A tragic death opens a door to the spirit world, offering a new chance for two broken hearts.
Nolan O’Neill, wealthy CEO of a multinational company based in Ireland, feels shock and guilt when his American colleague Thomas Stone dies in a car accident in Dublin. As he sits by Thomas’ deathbed, Nolan witnesses the visit of a celestial being, Calista, who escorts Thomas into the “Land of Eternal Youth”; Thomas also charges Nolan with taking care of his wife, Emmalyn. Nolan begins, tentatively, to fulfill that responsibility by writing to Emmalyn, and the two commence an epistolary courtship that evolves into real-life romance when Nolan visits Emmalyn in Hilton Head, South Carolina, where she lives, then whisks her away to Ireland in his private jet. It’s at about this point where the novel—which up until then has benignly dabbled in fantasy, romance, and travelogue—abruptly veers into straight-up erotica, with an initial sexual encounter between Nolan and Emmalyn that goes into graphic detail and lasts for three full chapters. The graphic sex is complemented by Nolan’s excessive courtship, which includes $40,000 champagne as well as scouts and hidden treetop guards to “protect” Emmalyn.
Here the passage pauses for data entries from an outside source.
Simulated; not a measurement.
{"formula": "PbCuAsS3", "space_group": "Pmn2_1", "property": "the band gap in LAK, TASK, mTASK or HLE17, semilocal stand-ins for a hybrid", "method": {"name": "a meta-GGA made for gaps, starting from the crystal as relaxed in r²SCAN", "program": "VASP 6.6.1", "settings": {"functional": "LAK"}, "run_in": "LAK", "in_general": "Each meta-GGA is self-consistent on the ground state's structure and magnetic order, without spin–orbit coupling. In our tests against measured gaps, mean errors for s–p semiconductors and wide-gap insulators were: TASK +0.1 and −0.5 eV, mTASK +0.4 and +0.5, LAK −0.2 and −2.4, HLE17 −0.3 and −1.7, and r²SCAN −0.6 and −2.5. All were low for oxides with empty d shells, and TASK averaged −0.7 in oxides and fluorides. VASP gives the levels, and our own scripts find the band edges. Any check in GPAW calls Libxc through a wrapper of our own for LAK and HLE17, and makes some of its PAW files afresh."}, "values": {"band_gap_in_LAK_in_eV": 1.19, "excess_of_the_least_direct_gap_over_the_band_gap_in_LAK_in_eV": 0.01}, "structure": {"cell": {"a": 7.615, "b": 8.148, "c": 8.954}, "sites": [["Pb", "2a", 0, 0.0485, 0], ["Pb", "2a", 0, 0.419, 0.308], ["Cu", "4b", 0.239, 0.226, 0.7304], ["As", "2a", 0, -0.0002, 0.4667], ["As", "2a", 0, 0.5671, 0.8814], ["S", "2a", 0, 0.2472, 0.5828], ["S", "2a", 0, 0.7177, 0.1], ["S", "4b", 0.2249, 0.0467, 0.3039], ["S", "4b", 0.2279, 0.3953, 0.9373]], "relaxed_in": "r²SCAN", "starting_structure": "a measured one from the Crystallography Open Database"}, "notes_on_the_results": {"notes": ["Band gap in LAK, by VASP, on the structure that r²SCAN gave: 1.19 eV, indirect, from Γ to a point near k = (0, 0.18, 0). At their nearest, the two edges' k-points lie 0.14 Å⁻¹ apart. The least direct gap is 1.20 eV, at a point near k = (0, 0.1, 0). Here k is in the reciprocal axes of the conventional cell.", "Band gap in r²SCAN itself, by our DFT code in the ground state: 1.05 eV, indirect, from Γ to a point near k = (0, 0.18, 0)."]}, "run_times": {"this_calculation": ["VASP, LAK ground state and band-edge search (24 atoms, 3×3×3 k-mesh): 31 min on 16 vCPUs (AMD EPYC)."]}}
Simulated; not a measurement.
{"formula": "CaPt2SnSi", "space_group": "P4/nmm", "property": "plasma frequency and Fermi velocity", "method": {"name": "r²SCAN", "program": "The DFT code and BoltzTraP2 26.3.1", "known_error": "In our tests on 28 metals, its plasma frequencies missed the measured ones by 13% in the median and were mostly too high, most of all in the magnets Fe and FeSn, at 1.7 and 2.6 times the measured."}, "notes": ["BoltzTraP2 interpolated the bands from 1672 irreducible k-points. The sums over the Fermi surface are at 300 K, without spin–orbit coupling. The plasma frequency is Drude's, unscreened. All electrons are taken to have one mean free path λ, which isn't calculated. Correlations that make electrons heavier are left out."], "values": {"plasma_frequency_eV": 4.99, "rms_fermi_velocity_1e5_m_per_s": 6.84, "resistivity_times_mean_free_path_1e-16_ohm_m2": 13.9, "lowest_plasma_frequency_eV": 3.1, "highest_plasma_frequency_eV": 5.7, "resistivity_times_mean_free_path_along_best_axis_1e-16_ohm_m2": 10.5, "resistivity_times_mean_free_path_along_worst_axis_1e-16_ohm_m2": 40.6}, "structure": {"origin_choice": 2, "cell": {"a": 4.329, "c": 10.432}, "sites": [["Ca", "2c", 0.25, 0.25, 0.2336], ["Pt", "2a", 0.75, 0.25, 0], ["Pt", "2c", 0.25, 0.25, 0.6626], ["Sn", "2b", 0.75, 0.25, 0.5], ["Si", "2c", 0.25, 0.25, 0.8862]], "relaxed_in": "r²SCAN", "starting_structure": "a calculated one from the Open Quantum Materials Database"}, "ground_state": {"method": "r²SCAN", "program": "dft", "energy_above_hull_meV_per_atom": 0, "magnetic_order": "none"}, "notes_on_the_results": {"notes": ["The plasma frequency is 5.70 eV in the ab plane and 3.10 along c, with a root mean square of 4.99. On their own k-mesh, these sums have 0.40 states per eV and atom at the Fermi level.", "The resistivity times λ is 10.5 × 10⁻¹⁶ Ω m² in the ab plane and 40.6 along c, with a harmonic mean of 13.9."]}, "run_times": {"this_property": ["r²SCAN single point with band energies (10 atoms, 256 k-points, bands at 50 k-points): 20 s on 4 vCPUs (AMD EPYC).", "r²SCAN single point with band energies, 9 runs (10 atoms, 256 k-points): from 9 s (bands at 115 k-points) to 21 s (bands at 836 k-points) on 16 vCPUs (AMD EPYC), summing to 2.4 min.", "BoltzTraP2, band interpolation and Boltzmann transport, 5 runs (10 atoms, 7 bands): from 7 s (50 irreducible k-points) to 23 s (1,672 irreducible k-points) on 4 vCPUs (Intel Xeon), summing to 60 s.", "Together these used 43 vCPU-minutes."]}}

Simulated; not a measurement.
{"formula": "Ni3Pt3Ga2", "space_group": "Pmmm", "property": "magnetic ground state among collinear orders", "method": {"name": "r²SCAN", "program": "dft", "known_error": "On metals of V to Ni other than oxides and halides in our tests, it told rightly whether a magnet has a net moment or is an antiferromagnet in 82 of 96, made strong magnets' net moments 14% too large on average, and gave moments to 13 of 22 that have no magnetic order. Its competing phases and elements may have used any of our builds. Put on one zero, their energies agreed within 0.13 meV per atom in nine of ten, but about one magnetic run in fifty ended in another state."}, "notes": ["The moments are spins alone, and a site's is that within a sphere whose radius is about 0.4 of its atom's shortest bond.", "A label such as Ni1 counts that element's sites, in the structure's order.", "The values with spin–orbit coupling rest on a further run, with no atom moved and the spins started along c. All the others leave it out.", "Moments that are too large can reverse the polarisation's sign, as they do in iron.", "In our tests r²SCAN made most magnetic metals' net moments too large, a few by over half. A weak moment can be several times too large, and even a large one may not be real."], "caution": "Some of these results are doubtful; see the notes after them.", "structure": {"cell": {"a": 3.807, "b": 3.834, "c": 7.218}, "sites": [["Ni", "1a", 0, 0, 0], ["Ni", "2s", 0.5, 0, 0.2433], ["Pt", "1c", 0, 0, 0.5], ["Pt", "1f", 0.5, 0.5, 0], ["Pt", "1h", 0.5, 0.5, 0.5], ["Ga", "2r", 0, 0.5, 0.2438]], "relaxed_in": "r²SCAN", "starting_structure": "a calculated one from the Alexandria database"}, "values": {"magnetic_order": "ferromagnetic", "kind_of_order_is_decided_in_this_method": false, "net_moment_μB_per_formula_unit": 1.86, "magnetisation_T": 0.21, "site_moments_μB": {"Ni1": 0.55, "Ni2": 0.62, "Pt1": 0.12, "Pt2": 0.13, "Pt3": 0.1}, "spin_polarisation_at_fermi_level_percent": -50, "with_spin_orbit": {"sizes_of_spin_moments_μB": {"Ni": 0.57}, "net_spin_moment_μB_per_formula_unit": 1.78}, "without_it_on_the_same_k_points": {"sizes_of_spin_moments_μB": {"Ni": 0.59}, "net_spin_moment_μB_per_formula_unit": 1.81}, "list_of_orders": [{"order": "parallel spins", "energy_meV_per_magnetic_atom": 0}, {"order": "spins opposed in none of the Ni1–Ni2 pairs at 2.59 Å, none of the Ni2–Ni2 pairs at 3.52 Å, all at 3.71 Å and none of the Ni1–Ni1 pairs at 3.83 Å", "energy_meV_per_magnetic_atom": 2.9}, {"order": "spins opposed in half of the Ni1–Ni2 pairs at 2.59 Å, none of the Ni2–Ni2 pairs at 3.52 Å, all at 3.71 Å and all of the Ni1–Ni1 pairs at 3.83 Å (0.3 to 0.6 μB on Ni)", "energy_meV_per_magnetic_atom": 45}]}, "ground_state": {"method": "r²SCAN", "program": "dft", "energy_above_hull_meV_per_atom": 14}, "notes_on_the_results": {"notes": ["By their coarse meshes of k-points, the list's energies can be several meV off.", "The polarisation is averaged over about 0.1 eV, and is negative since it favours the minority spin.", "The magnetic order is undecided, since the lowest states are too close to rank with confidence. One of them has opposed spins and no net moment, and the values are for another.", "This is the lowest state found from 18 collinear starts. The list's distances and energies, per Ni, are from rougher runs with fewer k-points, on the structure relaxed from parallel spins. With the two compared states relaxed and with the full k-points, the best other state lies 2.3 meV per Ni higher. The list leaves out further states, from +46 up."]}}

Readers might expect that, à la Fifty Shades, the calculated seduction and submissiveness evolves into a darker, more complicated relationship; somewhat disappointingly, it does not. Instead, the narrative focuses on the grotesquely caricatured displays of wealth, power, and relatively unproblematic sexual dominance. A thriller aspect enters the fray via Nolan’s troubled past, which comes back to haunt him in the form of a few secondary characters determined to destroy his love with Emmalyn. The few action scenes aren’t well-integrated into the larger narrative, but they do provide Nolan with several more opportunities to be the heroic savior to Emmalyn’s damsel in distress. Book’s end includes an excerpt from a planned sequel in which angels will apparently also indulge in kinky sex, and Nolan and Emmalyn’s best friends will have their own chance at romance.
Over the top and frequently under it; might please fans looking for another shade of gray.